ACTIVITY =>
According to the article on the hard month of May, which subject did Bernard Lewis teach as a longtime professor, and at which university?

An Unduly Hard Month of May in the Current Age of Reason

This month of May has already taken a deadly toll on the intellectual life of America, in ways both figurative and literal. Aside from all the daily dumbing-down of the United States that you’ll note in the headlines and talk radio chatter, we’ve also lost some of the very best minds from the previous better era of high culture and academia.
Earlier this month we penned a heartfelt farewell to Tom Wolfe, who was the greatest American writer of the past half-century in our opinion, and now we find ourselves respectfully noting the past week’s deaths of both Richard Pipes and Bernard Lewis, who in our opinion were the two most formidable thinkers of their time in their essential academic fields
Neither Pipes nor Lewis were ever nearly as household-name famous as any of the Kardashians or the latest rap star or that lawyer for a porno performer who’s lately been on the cable channels causing all sorts of problems for the President of the United States, but in the long run we expect they’ll prove far more consequential.
Pipes, who died on May 17 at the age of 94, was a Harvard professor of Russian and Soviet history. That sounds pretty boring by current pop culture standards, and that Harvard professorship will immediately raise suspicions among the current version of conservative talk radio chatter, but his scholarly analysis of the Cold War, which was a hot topic at the time, played a key role in bringing that conflict to a for-now successful conclusion for what’s left of Western Civilization and classically liberal democracy.
Despite his Harvard professorship and the academic fashions of his moment, which politely agreed that international communism was an historical inevitability, Pipes daringly predicted that the Soviet model’s fundamental flaws doomed it to failure that a robust challenge from a more culturally and economically vibrant and militarily stronger West could more quickly bring about. President Ronald Reagan had already reached the same conclusion, but he still drew on the depth of Pipes’ analysis as he pursued that agenda, and he was quite effective in noting to the press and public opinion that his policies had the imprimatur of a some fancy-assed Harvard professor who scholarship was unchallenged even by his critics. Both Pipes and Reagan suffered the derision of the left, which was probably harder on the academic Pipes, but for now they seem vindicated by history.
Lewis, who died Saturday at the ripe old age of 101, was a longtime professor of Middle Eastern studies at the equally fancy-pants Princeton University. That sounds pretty boring to the popular culture and suspicious to the talk radio chatter, too, but he also did Western Civilization a huge favor by defying academic fashions about the great global civilizational clash that was unleashed at the end the Cold War.

SOURCE INFORMATION =>
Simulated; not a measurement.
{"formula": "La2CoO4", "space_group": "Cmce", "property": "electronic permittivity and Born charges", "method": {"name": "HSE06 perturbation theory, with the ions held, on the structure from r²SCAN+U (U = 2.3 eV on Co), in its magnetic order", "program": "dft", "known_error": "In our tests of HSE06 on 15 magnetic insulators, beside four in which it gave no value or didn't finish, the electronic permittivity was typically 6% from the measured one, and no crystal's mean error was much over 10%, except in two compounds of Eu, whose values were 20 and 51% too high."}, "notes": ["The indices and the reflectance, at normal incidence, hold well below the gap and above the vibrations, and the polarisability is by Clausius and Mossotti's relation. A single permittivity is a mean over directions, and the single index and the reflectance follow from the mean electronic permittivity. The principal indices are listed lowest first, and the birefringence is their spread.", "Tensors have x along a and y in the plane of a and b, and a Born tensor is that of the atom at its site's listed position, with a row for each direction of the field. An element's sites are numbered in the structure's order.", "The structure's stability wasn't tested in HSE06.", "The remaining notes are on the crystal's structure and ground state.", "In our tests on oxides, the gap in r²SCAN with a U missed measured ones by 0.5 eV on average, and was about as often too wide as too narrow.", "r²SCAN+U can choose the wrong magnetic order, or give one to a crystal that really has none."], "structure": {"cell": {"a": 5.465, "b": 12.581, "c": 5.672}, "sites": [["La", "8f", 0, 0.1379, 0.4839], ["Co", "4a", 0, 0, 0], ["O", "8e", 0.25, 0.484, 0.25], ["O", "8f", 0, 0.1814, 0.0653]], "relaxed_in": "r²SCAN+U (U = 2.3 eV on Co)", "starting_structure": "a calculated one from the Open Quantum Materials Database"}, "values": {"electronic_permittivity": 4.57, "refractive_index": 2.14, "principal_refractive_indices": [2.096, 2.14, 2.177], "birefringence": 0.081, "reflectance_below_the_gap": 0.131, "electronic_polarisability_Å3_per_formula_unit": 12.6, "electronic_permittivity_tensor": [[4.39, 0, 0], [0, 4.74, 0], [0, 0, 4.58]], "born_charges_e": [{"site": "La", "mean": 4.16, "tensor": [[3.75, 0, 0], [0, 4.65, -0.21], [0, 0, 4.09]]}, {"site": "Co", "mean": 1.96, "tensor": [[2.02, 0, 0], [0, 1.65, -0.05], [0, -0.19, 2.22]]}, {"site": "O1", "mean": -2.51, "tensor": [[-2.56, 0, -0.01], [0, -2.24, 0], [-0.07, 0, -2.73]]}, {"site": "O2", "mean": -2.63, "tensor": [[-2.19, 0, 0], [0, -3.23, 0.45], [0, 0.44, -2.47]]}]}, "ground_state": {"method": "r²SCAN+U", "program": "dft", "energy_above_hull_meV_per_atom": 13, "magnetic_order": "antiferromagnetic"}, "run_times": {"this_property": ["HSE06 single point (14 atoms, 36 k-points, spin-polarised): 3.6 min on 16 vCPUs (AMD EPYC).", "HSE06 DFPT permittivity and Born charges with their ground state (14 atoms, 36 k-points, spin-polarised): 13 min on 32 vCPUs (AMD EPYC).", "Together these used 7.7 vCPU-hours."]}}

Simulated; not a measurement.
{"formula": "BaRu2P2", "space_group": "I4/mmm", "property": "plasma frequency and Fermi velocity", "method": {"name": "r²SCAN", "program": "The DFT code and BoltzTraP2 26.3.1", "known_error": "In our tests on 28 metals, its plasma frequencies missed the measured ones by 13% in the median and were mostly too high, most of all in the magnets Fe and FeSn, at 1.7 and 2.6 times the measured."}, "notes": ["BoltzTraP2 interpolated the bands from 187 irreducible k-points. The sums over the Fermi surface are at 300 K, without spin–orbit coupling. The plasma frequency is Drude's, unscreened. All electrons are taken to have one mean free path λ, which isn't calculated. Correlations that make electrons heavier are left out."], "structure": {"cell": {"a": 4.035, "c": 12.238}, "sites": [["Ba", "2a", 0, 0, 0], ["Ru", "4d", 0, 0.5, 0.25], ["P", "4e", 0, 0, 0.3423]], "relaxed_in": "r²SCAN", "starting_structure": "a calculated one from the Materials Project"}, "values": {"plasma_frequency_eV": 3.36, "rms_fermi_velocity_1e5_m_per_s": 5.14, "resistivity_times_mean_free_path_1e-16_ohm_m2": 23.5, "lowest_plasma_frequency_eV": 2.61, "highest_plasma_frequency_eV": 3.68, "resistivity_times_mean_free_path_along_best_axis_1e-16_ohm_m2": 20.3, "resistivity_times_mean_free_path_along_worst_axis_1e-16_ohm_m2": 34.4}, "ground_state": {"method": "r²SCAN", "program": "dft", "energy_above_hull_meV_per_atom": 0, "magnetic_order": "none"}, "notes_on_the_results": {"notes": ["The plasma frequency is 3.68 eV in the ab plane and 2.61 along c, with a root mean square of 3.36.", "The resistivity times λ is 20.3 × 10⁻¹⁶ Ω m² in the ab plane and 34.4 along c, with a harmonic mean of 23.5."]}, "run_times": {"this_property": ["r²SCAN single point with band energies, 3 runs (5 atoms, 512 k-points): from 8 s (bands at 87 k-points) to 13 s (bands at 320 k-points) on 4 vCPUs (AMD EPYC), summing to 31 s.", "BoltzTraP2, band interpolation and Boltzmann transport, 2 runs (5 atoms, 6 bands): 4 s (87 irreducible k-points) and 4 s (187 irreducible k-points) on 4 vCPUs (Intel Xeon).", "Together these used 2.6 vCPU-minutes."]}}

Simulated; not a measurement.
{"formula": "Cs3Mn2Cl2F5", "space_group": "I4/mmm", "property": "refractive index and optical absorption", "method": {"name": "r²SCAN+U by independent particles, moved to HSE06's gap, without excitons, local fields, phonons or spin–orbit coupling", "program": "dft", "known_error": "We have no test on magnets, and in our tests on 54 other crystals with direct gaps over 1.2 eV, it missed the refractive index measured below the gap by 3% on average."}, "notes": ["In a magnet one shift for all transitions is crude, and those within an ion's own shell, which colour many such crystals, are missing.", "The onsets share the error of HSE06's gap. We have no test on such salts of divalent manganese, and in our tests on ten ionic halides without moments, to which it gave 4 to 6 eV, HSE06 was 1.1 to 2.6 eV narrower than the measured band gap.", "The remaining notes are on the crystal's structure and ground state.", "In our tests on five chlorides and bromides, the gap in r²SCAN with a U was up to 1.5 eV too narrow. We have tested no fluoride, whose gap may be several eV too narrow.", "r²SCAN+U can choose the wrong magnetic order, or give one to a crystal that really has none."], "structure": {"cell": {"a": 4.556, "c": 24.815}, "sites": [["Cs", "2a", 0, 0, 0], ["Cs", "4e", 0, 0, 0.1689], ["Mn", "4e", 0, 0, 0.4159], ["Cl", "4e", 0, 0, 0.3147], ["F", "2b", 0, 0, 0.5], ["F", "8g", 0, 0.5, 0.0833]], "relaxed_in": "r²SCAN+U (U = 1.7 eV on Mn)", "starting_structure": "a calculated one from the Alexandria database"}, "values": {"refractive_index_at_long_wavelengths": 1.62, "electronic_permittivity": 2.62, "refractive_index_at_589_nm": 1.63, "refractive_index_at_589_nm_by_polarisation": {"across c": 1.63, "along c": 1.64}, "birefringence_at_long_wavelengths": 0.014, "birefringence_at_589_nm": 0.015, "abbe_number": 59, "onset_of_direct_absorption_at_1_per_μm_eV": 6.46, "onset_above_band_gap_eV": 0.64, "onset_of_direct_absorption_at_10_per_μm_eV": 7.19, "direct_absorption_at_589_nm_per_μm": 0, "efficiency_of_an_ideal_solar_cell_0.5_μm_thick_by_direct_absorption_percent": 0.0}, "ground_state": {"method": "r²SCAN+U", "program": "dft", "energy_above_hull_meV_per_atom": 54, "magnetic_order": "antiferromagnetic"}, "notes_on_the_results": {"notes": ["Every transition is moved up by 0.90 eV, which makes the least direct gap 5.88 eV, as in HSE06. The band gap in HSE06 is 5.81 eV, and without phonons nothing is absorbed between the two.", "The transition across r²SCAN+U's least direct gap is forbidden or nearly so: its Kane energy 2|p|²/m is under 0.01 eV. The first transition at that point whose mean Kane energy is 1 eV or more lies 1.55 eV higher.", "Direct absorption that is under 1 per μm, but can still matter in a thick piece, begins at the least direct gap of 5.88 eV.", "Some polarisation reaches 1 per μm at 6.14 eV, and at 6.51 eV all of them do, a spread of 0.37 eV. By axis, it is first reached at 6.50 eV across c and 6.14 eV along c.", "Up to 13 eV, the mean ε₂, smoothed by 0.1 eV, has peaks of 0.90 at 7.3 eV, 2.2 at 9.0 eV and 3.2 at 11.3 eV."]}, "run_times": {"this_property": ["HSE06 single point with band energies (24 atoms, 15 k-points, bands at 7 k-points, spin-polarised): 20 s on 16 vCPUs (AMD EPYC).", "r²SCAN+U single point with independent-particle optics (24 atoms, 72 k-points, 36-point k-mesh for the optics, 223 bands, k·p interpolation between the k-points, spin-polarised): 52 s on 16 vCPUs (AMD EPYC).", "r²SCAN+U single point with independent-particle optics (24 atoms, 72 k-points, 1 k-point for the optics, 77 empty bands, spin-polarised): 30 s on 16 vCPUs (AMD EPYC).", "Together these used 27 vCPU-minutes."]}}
--
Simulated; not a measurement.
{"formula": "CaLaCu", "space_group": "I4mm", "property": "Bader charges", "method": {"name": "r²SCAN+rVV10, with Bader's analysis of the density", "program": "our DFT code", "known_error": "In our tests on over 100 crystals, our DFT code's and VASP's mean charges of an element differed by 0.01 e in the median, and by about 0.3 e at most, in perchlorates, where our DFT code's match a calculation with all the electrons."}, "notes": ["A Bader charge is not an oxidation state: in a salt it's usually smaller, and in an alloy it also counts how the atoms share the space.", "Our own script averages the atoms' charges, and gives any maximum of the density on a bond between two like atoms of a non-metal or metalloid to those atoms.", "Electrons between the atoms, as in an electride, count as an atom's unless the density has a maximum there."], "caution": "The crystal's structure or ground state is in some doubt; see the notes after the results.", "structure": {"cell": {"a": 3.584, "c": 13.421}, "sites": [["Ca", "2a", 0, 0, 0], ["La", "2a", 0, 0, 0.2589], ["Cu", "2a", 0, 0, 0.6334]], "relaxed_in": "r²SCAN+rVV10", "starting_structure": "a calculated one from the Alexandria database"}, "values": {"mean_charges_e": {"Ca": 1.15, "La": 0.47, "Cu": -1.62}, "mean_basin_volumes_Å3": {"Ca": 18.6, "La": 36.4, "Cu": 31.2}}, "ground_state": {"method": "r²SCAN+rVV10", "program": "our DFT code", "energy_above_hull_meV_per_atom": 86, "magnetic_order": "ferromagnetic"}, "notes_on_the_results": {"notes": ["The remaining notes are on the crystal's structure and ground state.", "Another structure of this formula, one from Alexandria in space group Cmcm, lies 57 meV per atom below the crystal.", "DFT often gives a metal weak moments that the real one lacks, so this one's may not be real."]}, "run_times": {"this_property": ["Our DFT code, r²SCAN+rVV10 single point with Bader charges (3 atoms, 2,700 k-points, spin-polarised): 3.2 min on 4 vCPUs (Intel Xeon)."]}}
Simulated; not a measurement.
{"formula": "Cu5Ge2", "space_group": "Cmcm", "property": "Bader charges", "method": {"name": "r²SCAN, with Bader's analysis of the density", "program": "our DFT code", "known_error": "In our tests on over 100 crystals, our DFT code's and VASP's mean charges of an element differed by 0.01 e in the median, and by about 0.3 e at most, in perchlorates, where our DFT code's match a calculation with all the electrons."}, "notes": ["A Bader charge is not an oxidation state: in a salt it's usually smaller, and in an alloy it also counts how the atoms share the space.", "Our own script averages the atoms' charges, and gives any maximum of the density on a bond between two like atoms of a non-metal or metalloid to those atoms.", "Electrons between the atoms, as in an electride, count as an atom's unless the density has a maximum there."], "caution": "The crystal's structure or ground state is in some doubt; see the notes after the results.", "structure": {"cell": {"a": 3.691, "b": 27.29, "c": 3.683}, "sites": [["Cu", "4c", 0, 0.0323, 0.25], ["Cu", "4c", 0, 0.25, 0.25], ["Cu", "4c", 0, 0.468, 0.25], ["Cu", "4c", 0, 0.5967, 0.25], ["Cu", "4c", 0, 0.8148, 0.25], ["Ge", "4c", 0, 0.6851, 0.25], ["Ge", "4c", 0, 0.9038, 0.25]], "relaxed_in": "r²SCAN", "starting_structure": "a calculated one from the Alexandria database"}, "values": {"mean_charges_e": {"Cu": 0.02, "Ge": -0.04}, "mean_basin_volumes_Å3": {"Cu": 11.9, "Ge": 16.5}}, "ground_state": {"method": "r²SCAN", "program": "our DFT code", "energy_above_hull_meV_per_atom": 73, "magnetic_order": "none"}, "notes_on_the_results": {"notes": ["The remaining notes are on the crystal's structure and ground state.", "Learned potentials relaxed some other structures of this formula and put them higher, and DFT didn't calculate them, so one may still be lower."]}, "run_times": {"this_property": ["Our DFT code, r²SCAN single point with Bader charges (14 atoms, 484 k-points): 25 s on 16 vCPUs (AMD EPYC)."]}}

EXERCISE RESPONSE =>
Middle Eastern studies, at Princeton University.